'The man' tries, fails to stop Wallflower Records showcase at Grove Street
Houston psych rock stalwarts Flower Graves headlined another Wallflower Records showcase on February 22. The show - originally scheduled for dearly departed Walter’s Downtown - took place at 215 Grove Street, a converted warehouse in the Fifth Ward.
Flower Graves had support from The Sun Machine, an Austin-based schitzo-pop group. Their spacey dynamic and tight vocals were accompanied by a spectacular light show courtesy of The Electric Church, the Austin music venue known for experimental, multi-faceted production alongside a variety of acts ranging from space rock to synth pop.
All images provided by Thomas Joseph
Members of The Sun Machine are intimately involved with The Electric Church, and they plan to bring their light show on the road as part of a larger Texas tour later this year. Attendees were treated to a trippy, positive vibe that never seemed overwhelming. The whole apparatus features dozens of elements, including overhead and film projectors as well as light filters.
The light show went on all night long, as openers El Lago proceeded through a solid set. Frontwoman Lauren Eddy has a voice equal parts haunting and smooth, and they feature a tight rhythm section. The Galveston-based act has been booked for the upcoming In Bloom festival in Houston next month, and readers should be sure to keep an eye out for them.
As El Lago finished up, the Fire Marshall arrived, raising concerns about capacity. Mantra Love, the second scheduled act, ran through their sound check before the show was briefly shut down as attendees spilled out into the parking lot.

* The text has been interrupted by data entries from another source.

Formula  Space group  System  Theory  Remark  Result
HgCdSe2  Cm  electrons  HSE06 + SOC  -  Seebeck coefficient at 300 K and a carrier concentration of 1e+18 cm⁻³ -146 uV/K; Seebeck coefficient at 300 K and a carrier concentration of 1e+19 cm⁻³ -47 uV/K
BaBeSiO4  Cm  CB electrons  HSE06 + SOC  -  Seebeck coefficient at 300 K and a carrier concentration of 1e+18 cm⁻³ -403 uV/K; Seebeck coefficient at 300 K and a carrier concentration of 1e+19 cm⁻³ -212 uV/K; Seebeck coefficient at 300 K and a carrier concentration of 1e+20 cm⁻³ -68 uV/K
Sn(SeO3)2  P21/c  electrons  HSE06 + SOC  -  Seebeck coefficient at 300 K and a carrier concentration of 1e+18 cm⁻³ -555 uV/K; Seebeck coefficient at 300 K and a carrier concentration of 1e+19 cm⁻³ -359 uV/K; Seebeck coefficient at 300 K and a carrier concentration of 1e+20 cm⁻³ -175 uV/K; Seebeck coefficient at 300 K and a carrier concentration of 1e+21 cm⁻³ -48 uV/K
Hf2ZrNi4Bi2Sb2  I-42m  CB electrons  r2SCAN + SOC  The undoped crystal's own electrons and holes change the coefficient by 10 μV/K or more up to 10¹⁸ per cm³ at 600 K and up to 10¹⁹ at 900 K, and the second set's often at heavier doping and lower temperature too. Those values hang on the gap, and on giving electrons and holes the same relaxation time. HSE06 gives these bands a gap of 0.61 eV  Seebeck coefficient at 300 K and a carrier concentration of 1e+18 cm⁻³ -542 uV/K; Seebeck coefficient at 300 K and a carrier concentration of 1e+19 cm⁻³ -348 uV/K; Seebeck coefficient at 300 K and a carrier concentration of 1e+20 cm⁻³ -177 uV/K; Seebeck coefficient at 300 K and a carrier concentration of 1e+21 cm⁻³ -61 uV/K
Sr3GeN3  R-3  holes  r2SCAN + SOC  The undoped crystal's own electrons and holes change the coefficient by 10 μV/K or more up to 10¹⁹ per cm³ at 600 K and up to 10²⁰ at 900 K, and the second set's often at heavier doping and lower temperature too. Those values, of which some even have their sign reversed, hang on the gap, and on giving electrons and holes the same relaxation time. r2SCAN usually makes a gap too narrow. HSE06 gives these bands a gap of 0.79 eV  Seebeck coefficient at 300 K and a carrier concentration of 1e+18 cm⁻³ 597 uV/K; Seebeck coefficient at 300 K and a carrier concentration of 1e+19 cm⁻³ 400 uV/K; Seebeck coefficient at 300 K and a carrier concentration of 1e+20 cm⁻³ 210 uV/K; Seebeck coefficient at 300 K and a carrier concentration of 1e+21 cm⁻³ 64 uV/K
AgB4O6F  C2  CB electrons  r2SCAN + SOC  -  Seebeck coefficient at 300 K and a carrier concentration of 1e+18 cm⁻³ -446 uV/K; Seebeck coefficient at 300 K and a carrier concentration of 1e+19 cm⁻³ -252 uV/K; Seebeck coefficient at 300 K and a carrier concentration of 1e+20 cm⁻³ -91 uV/K; Seebeck coefficient at 300 K and a carrier concentration of 1e+21 cm⁻³ -22 uV/K
Cu2GaAlS4  I-42m  electrons  HSE06 + SOC  -  Seebeck coefficient at 300 K and a carrier concentration of 1e+18 cm⁻³ -314 uV/K; Seebeck coefficient at 300 K and a carrier concentration of 1e+19 cm⁻³ -137 uV/K; Seebeck coefficient at 300 K and a carrier concentration of 1e+20 cm⁻³ -40 uV/K
Nb2Be17  R-3m  holes  r2SCAN + SOC  The undoped crystal's own electrons and holes change the coefficient by 10 μV/K or more up to 10²¹ per cm³ at 300 K, up to 10²¹ at 600 K and up to 10²¹ at 900 K, and the second set's often at heavier doping and lower temperature too. Those values hang on the overlap, and on giving electrons and holes the same relaxation time  Seebeck coefficient at 300 K and a carrier concentration of 1e+18 cm⁻³ 4 uV/K; Seebeck coefficient at 300 K and a carrier concentration of 1e+19 cm⁻³ 4 uV/K; Seebeck coefficient at 300 K and a carrier concentration of 1e+20 cm⁻³ 4 uV/K; Seebeck coefficient at 300 K and a carrier concentration of 1e+21 cm⁻³ 1 uV/K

For a moment, neighbors and passers by could see a bunch of hippies and young people, literally stopped by the ‘The Man’ from putting on a rock concert.
“If they’re trying to shut you down, you know you’re doing something right,” mused Sun Machine guitarist Levi Murray after the show.
Eventually things settled down and a crowd of absolutely, utterly, and entirely no more than 40 people made their way back inside. Mantra Love put on a passionate show, but it was undercut by muddied low end on the PAs. This unfortunately carried over into The Sun Machine set, but their music sounded a bit brighter by comparison.
Flower Graves finished off the night. This group has been part of the Houston scene in some for another for years now, and they feature an easy chemistry that translates to the crowd. The group tore through a straightforward set, including runs through singles “Savage” and “Be Your Man.”
Grove Street has proven to be a refuge for the scene in the wake of Walter’s closing. Wallflower Records is hosting additional events there, including an upcoming March 2 show headlined by Peyote Coyote. The label is also running shows at classic Houston venues like Continental Club and the attached Big Top Lounge.